**Task to carry out:** For the records that follow, please set down exactly the lines between the one holding "Al2B3P5 (Imm2), relaxed in r2SCAN" and the one holding "Ga2B3P5, relaxed in PBEsol", inclusive, and only those.

────

Relaxed structures: Ga2B3P5

In Ga2B3P5, every Ga atom was replaced by Al or In. Each began in the structure of Ga2B3P5, and the atoms and the lattice relaxed within its symmetry.

Ga2B3P5 (Imm2), relaxed in r2SCAN (our DFT code):
{"group": "Imm2", "cell": {"a": 3.436, "b": 17.561, "c": 4.876}, "sites": [["B", "2b", 0, 0.5, 0.0088], ["B", "4d", 0, 0.0871, 0.005], ["Ga", "4d", 0, 0.305, 0.0022], ["P", "2a", 0, 0, 0.2711], ["P", "4d", 0, 0.185, 0.2023], ["P", "4d", 0, 0.4138, 0.2755]]}

Ga2B3P5 (Imm2), relaxed in PBEsol (VASP):
{"group": "Imm2", "cell": {"a": 3.413, "b": 17.519, "c": 4.852}, "sites": [["B", "2b", 0, 0.5, 0.9927], ["B", "4d", 0, 0.0865, 0.9955], ["Ga", "4d", 0, 0.305, 0.9957], ["P", "2a", 0, 0, 0.7281], ["P", "4d", 0, 0.1844, 0.7996], ["P", "4d", 0, 0.4144, 0.7238]]}

Al2B3P5 (Imm2), relaxed in r2SCAN (our DFT code):
{"group": "Imm2", "cell": {"a": 3.43, "b": 17.747, "c": 4.873}, "sites": [["Al", "4d", 0, 0.3043, 0.9956], ["B", "2b", 0, 0.5, 0.9914], ["B", "4d", 0, 0.0858, 0.9947], ["P", "2a", 0, 0, 0.7287], ["P", "4d", 0, 0.1838, 0.8], ["P", "4d", 0, 0.4144, 0.7246]]}

Al2B3P5 (Imm2), relaxed in PBEsol (VASP):
{"group": "Imm2", "cell": {"a": 3.403, "b": 17.756, "c": 4.839}, "sites": [["Al", "4d", 0, 0.196, 0.9919], ["B", "2a", 0, 0, 0.993], ["B", "4d", 0, 0.4151, 0.9953], ["P", "2b", 0, 0.5, 0.7279], ["P", "4d", 0, 0.0848, 0.7242], ["P", "4d", 0, 0.3173, 0.8031]]}

In2B3P5 (Imm2), relaxed in r2SCAN (our DFT code):
{"group": "Imm2", "cell": {"a": 3.481, "b": 18.664, "c": 4.977}, "sites": [["B", "2b", 0, 0.5, 0.0115], ["B", "4d", 0, 0.0809, 0.0082], ["In", "4d", 0, 0.3069, 0.0178], ["P", "2a", 0, 0, 0.278], ["P", "4d", 0, 0.1777, 0.171], ["P", "4d", 0, 0.4215, 0.2832]]}

In2B3P5 (Imm2), relaxed in PBEsol (VASP):
{"group": "Imm2", "cell": {"a": 3.396, "b": 18.846, "c": 4.91}, "sites": [["B", "2a", 0, 0, 0.0094], ["B", "4d", 0, 0.4202, 0.0088], ["In", "4d", 0, 0.1925, 0.0282], ["P", "2b", 0, 0.5, 0.2789], ["P", "4d", 0, 0.0768, 0.2828], ["P", "4d", 0, 0.3226, 0.161]]}

In2B3P5 (Imm2), held on the lattice of Ga2B3P5, relaxed in r2SCAN (our DFT code):
{"group": "Imm2", "cell": {"a": 3.437, "b": 17.559, "c": 4.876}, "sites": [["B", "2b", 0, 0.5, 0.0049], ["B", "4d", 0, 0.0799, 0.0033], ["In", "4d", 0, 0.3065, 0.0168], ["P", "2a", 0, 0, 0.2807], ["P", "4d", 0, 0.1769, 0.1753], ["P", "4d", 0, 0.4216, 0.2868]]}

In2B3P5 (Imm2), held on the lattice of Ga2B3P5, relaxed in PBEsol (VASP):
{"group": "Imm2", "cell": {"a": 3.414, "b": 17.521, "c": 4.851}, "sites": [["B", "2b", 0, 0.5, 0.0024], ["B", "4d", 0, 0.0791, 0.0022], ["In", "4d", 0, 0.3068, 0.02], ["P", "2a", 0, 0, 0.2826], ["P", "4d", 0, 0.1765, 0.1724], ["P", "4d", 0, 0.4225, 0.288]]}
Relaxed point defects in Mg2SnGeN4 (I-4)

Each is one defect in a periodic cell, named by the atoms that it adds and removes. Nearby atoms may have rearranged, and its site needn't be the most stable one. Unless it was free, the lattice is the bulk crystal's, which may come from another functional.

One interstitial H atom (Ge5HMg10N20Sn5), relaxed in r2SCAN with the lattice free:
41
Lattice="-7.1133 2.3629 4.5565 7.1414 -2.3755 4.6067 2.4156 7.1784 4.5791" pbc="T T T"
Mg 0.111 2.585 2.215
Ge 2.394 0.001 2.297
H -0.474 0.722 2.566
N -1.189 0.976 3.267
N 3.48 1.084 3.381
N 1.338 3.704 3.397
Sn 4.765 0.002 4.604
Mg -2.329 2.382 4.554
Mg 2.404 2.384 4.602
Sn 0.017 4.772 4.577
N -3.626 1.269 5.753
N 1.13 1.283 5.828
N 5.855 1.313 5.8
N -5.847 3.469 5.802
N -1.057 3.46 5.779
N 3.682 3.495 5.818
N 1.105 6.064 5.788
Ge -0.075 7.085 6.804
Mg 2.41 -0.001 6.912
Ge 0.024 2.38 6.885
Ge 4.777 2.406 6.886
Mg -2.366 4.737 6.857
Mg 2.394 4.773 6.882
N -1.074 1.277 7.942
N -1.091 6.048 7.943
N 3.701 6.073 7.936
N -3.608 8.251 7.929
N 3.709 1.284 7.961
N 1.121 3.472 7.955
N 5.885 3.486 7.957
Mg 0.033 4.782 9.145
Sn 2.412 2.377 9.167
Mg 4.784 4.769 9.156
Sn -2.355 7.157 9.169
Sn 2.498 7.1 9.272
N 3.509 3.665 10.383
N 1.323 5.849 10.402
N 6.063 5.887 10.384
Ge 2.449 4.771 11.474
Mg 0.046 7.161 11.459
Mg 2.432 7.166 13.73
Relaxed structures: HfTiN2

Films of HfTiN2 with (110) faces were cut to different thicknesses. Each has the bulk's composition, and bare surfaces. Indices refer to the conventional cell of the ordered crystal (P4/mmm). On the cubic axes of the simpler crystal in which Ti and Hf aren't told apart, (110) is of the type {100}. The in-plane lattice was held at the bulk's, and all atoms relaxed.

The (110) surface of HfTiN2 (P4/mmm), 8.8 Å film, relaxed in PBEsol (VASP):
16
Lattice="4.3656 0 0 0 4.3751 0 0 0 19.5627" pbc="T T F"
N 2.183 0 6.445
N 0 2.188 6.51
Hf 2.183 2.188 6.564
Ti 0 0 6.714
N 2.183 2.188 8.618
N 0 0 8.674
Hf 2.183 0 8.722
Ti 0 2.188 8.791
Ti 0 0 10.771
Hf 2.183 2.188 10.841
N 2.183 0 10.945
N 0 2.188 10.888
Ti 0 2.188 12.849
Hf 2.183 0 12.998
N 0 0 13.053
N 2.183 2.188 13.117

────

**Exercise response:**
Al2B3P5 (Imm2), relaxed in r2SCAN (our DFT code):
{"group": "Imm2", "cell": {"a": 3.43, "b": 17.747, "c": 4.873}, "sites": [["Al", "4d", 0, 0.3043, 0.9956], ["B", "2b", 0, 0.5, 0.9914], ["B", "4d", 0, 0.0858, 0.9947], ["P", "2a", 0, 0, 0.7287], ["P", "4d", 0, 0.1838, 0.8], ["P", "4d", 0, 0.4144, 0.7246]]}

Al2B3P5 (Imm2), relaxed in PBEsol (VASP):
{"group": "Imm2", "cell": {"a": 3.403, "b": 17.756, "c": 4.839}, "sites": [["Al", "4d", 0, 0.196, 0.9919], ["B", "2a", 0, 0, 0.993], ["B", "4d", 0, 0.4151, 0.9953], ["P", "2b", 0, 0.5, 0.7279], ["P", "4d", 0, 0.0848, 0.7242], ["P", "4d", 0, 0.3173, 0.8031]]}

In2B3P5 (Imm2), relaxed in r2SCAN (our DFT code):
{"group": "Imm2", "cell": {"a": 3.481, "b": 18.664, "c": 4.977}, "sites": [["B", "2b", 0, 0.5, 0.0115], ["B", "4d", 0, 0.0809, 0.0082], ["In", "4d", 0, 0.3069, 0.0178], ["P", "2a", 0, 0, 0.278], ["P", "4d", 0, 0.1777, 0.171], ["P", "4d", 0, 0.4215, 0.2832]]}

In2B3P5 (Imm2), relaxed in PBEsol (VASP):
{"group": "Imm2", "cell": {"a": 3.396, "b": 18.846, "c": 4.91}, "sites": [["B", "2a", 0, 0, 0.0094], ["B", "4d", 0, 0.4202, 0.0088], ["In", "4d", 0, 0.1925, 0.0282], ["P", "2b", 0, 0.5, 0.2789], ["P", "4d", 0, 0.0768, 0.2828], ["P", "4d", 0, 0.3226, 0.161]]}

In2B3P5 (Imm2), held on the lattice of Ga2B3P5, relaxed in r2SCAN (our DFT code):
{"group": "Imm2", "cell": {"a": 3.437, "b": 17.559, "c": 4.876}, "sites": [["B", "2b", 0, 0.5, 0.0049], ["B", "4d", 0, 0.0799, 0.0033], ["In", "4d", 0, 0.3065, 0.0168], ["P", "2a", 0, 0, 0.2807], ["P", "4d", 0, 0.1769, 0.1753], ["P", "4d", 0, 0.4216, 0.2868]]}

In2B3P5 (Imm2), held on the lattice of Ga2B3P5, relaxed in PBEsol (VASP):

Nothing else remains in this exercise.